Is the U.S. going to develop a world economic policy to support its political objectives? This question was crystallized last week by President Eisenhower's foreign-trade message to Congress. If the program he recommended goes through Congress, the U.S. will have made a belated start toward a foreign economic policy. If not, a major gap in U.S. foreign policy will become more conspicuous than ever.

The President's recommendations to Congress followed closely the report of Steelmaker Clarence Randall's Commission on Foreign Economic Policy (TIME, Feb. 1).

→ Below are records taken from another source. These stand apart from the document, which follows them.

First-principles data

DFT-PBEsol gives a two-dimensional (2D) nanosheet of V2Te2P a formation enthalpy of -0.51 eV/atom. PET-OMAD-S (machine-learned potential) gives tetragonal Zn2Ag2AlAs (P4mm) a formation enthalpy of 0.09 eV/atom. Measurements on CuSO4 (chalcocyanite, Pnma) find a formation enthalpy of -184.36 kcal/mol. DFT-PBE gives orthorhombic CuSO4 (Pmn2_1) a formation enthalpy of -1.01 eV/atom. DFT-PBEsol gives orthorhombic Mn2RuPtP2 (Pmn2_1) a formation enthalpy of -0.48 eV/atom. DFT-PBEsol gives a sheet of WMoTe4 a formation enthalpy of -0.16 eV/atom. DFT (LDA) predicts that trigonal AgAuBr2 (P3m1) (remark: doubtful: it includes the strain energy of another functional's geometry) has a formation enthalpy of -0.22 eV/atom. DFT-PBE predicts that PNb2VO10 (Pm) has a formation enthalpy of -2.27 eV/atom. vdW-DF-C09 predicts that tetragonal Ti2RhCu (P4/mmm) (remark: doubtful: it includes the strain energy of another functional's geometry) has a formation enthalpy of -0.42 eV/atom. DFT (LDA) gives orthorhombic ordered Sc0.75In0.25N (Pmmm) (remark: doubtful: it includes the strain energy of another functional's geometry) a formation enthalpy of -1.93 eV/atom. PW91 gives orthorhombic Co4HfZrSi4 (Cmmm) (remark: doubtful: it includes the strain energy of another functional's geometry) a formation enthalpy of -0.75 eV/atom. DFT-PBE gives rhombohedral In3AlAs3Bi (R3m) (remark: doubtful: it includes the strain energy of another functional's geometry) a formation enthalpy of -0.14 eV/atom. PET-OMAD-S (machine-learned potential) predicts that ZrNb3Mo2N6 (P3m1) has a formation enthalpy of -1.03 eV/atom.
Calculations on the reaction Ru(cymene)(chd)* → Ru(cyclo[C(CH(CH3)2)CHCHC(CH2)CHCH])(chd)* + H* on Ru(0001) precovered with 3.8 NH per nm² (1.59 nm² cell, chd: 1,3-cyclohexadiene, cymene: p-cymene) with harmonic transition-state theory on optB88-vdW//rev-vdW-DF2 (remark: the same calculation in rev-vdW-DF2 missed its lab check on clean surfaces' barriers; may be too fast, as any rise to the separated fragments isn't counted) yield a log10 kf(200 °C) in s⁻¹ of 6.8, a log10 kf(300 °C) in s⁻¹ of 7.8 and a log10 kf(400 °C) in s⁻¹ of 8.6.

First-principles data

With r2SCAN ΔSCF on r2SCAN+rVV10 geometries, we obtain for a surface Hf atom (bonded to 6 O, and to F of the adsorbate; 1.2 Å below the adsorbate-free surface's top heavy atom; one of 3 alike) beside reacted MoF6 (split into F5Mo (on Hf and O) and F (on Hf)) on pristine ($\bar{1}$11) facet of m-HfO$_{2}$ (adsorbed at a surface density of 0.76 × 10¹⁴ per cm²) (remark: its lab check passed, but had no case like this; other products may be lower; less sure for a transition metal in a compound) a core-level Hf 4f7/2 binding-energy shift (relative to the substrate's own line) of 0.06 eV, an initial-state part of the Hf 4f7/2 shift (relative to the substrate's own line) of -0.07 eV and a final-state (screening) part of the Hf 4f7/2 shift (relative to the substrate's own line) of 0.13 eV.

DFT results

| formula | case | theory | remark | +1/0 CTL referenced to the VBM of amorphous In2O3 [eV] |
|---|---|---|---|---|
| O vacancy decorated with NH near the interface of amorphous HfO2 on amorphous In2O3 | 0.0 Å into the amorphous HfO2 from interface 1 | HSE06 | one site in one model; a metastable level; the glass itself may hold the carrier; this method missed its lab check | 0.81 |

Computed values

formula & space group & theory & n(Ge 4s) per atom summed over filled states & E$_F$-referenced center of mass of the occupied Ge 4s partial DOS [eV] & n(Ge 4p) per atom summed over filled states & n(V 3d) per atom summed over filled states & E$_F$-referenced center of mass of the occupied V 3d partial DOS [eV] & n(S 3p) per atom summed over filled states \\
\hline
GeV$_2$S$_4$ & C2/m & r²SCAN & 1.8 & -7.01 & 1.8 & 3.7 & -2.05 & 4.6 \\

Said the President: "This program consists of four major parts: aid, which we wish to curtail; investment, which we wish to encourage; convertibility, which we wish to facilitate; and trade, which we wish to expand." He asked Congress for legislation on these major specifics:

¶ I Extend the Reciprocal Trade Agreements Act for three years, with new presidential authority to negotiate tariff cuts up to 5% a year and to make other tariff adjustments.

¶ Reduce by 14% the corporate income tax on the foreign operations of U.S. firms.

¶ Allow foreign firms to compete for U.S. Government business.

On Capitol Hill, congressional leaders expected Chairman Daniel Reed of the House Ways & Means Committee, a dissenter on the Randall Commission Report, to bury freer trade legislation with either silence or a mass of endless testimony at public hearings.

Speaker Joseph W. Martin hoped to postpone the issue until next year. He was in no mood to repeat last year's performance on the excess-profits tax, when he had to wrest working control of the Ways & Means Committee away from Dan Reed. This year old Dan has gone along with the Administration's social-security expansion program. Martin does not want to repay Reed by opening an all-out fight against him on tariffs.

So the program will be lost unless President Eisenhower goes to the people with a ringing explanation of the importance of freer trade to U.S. foreign policy.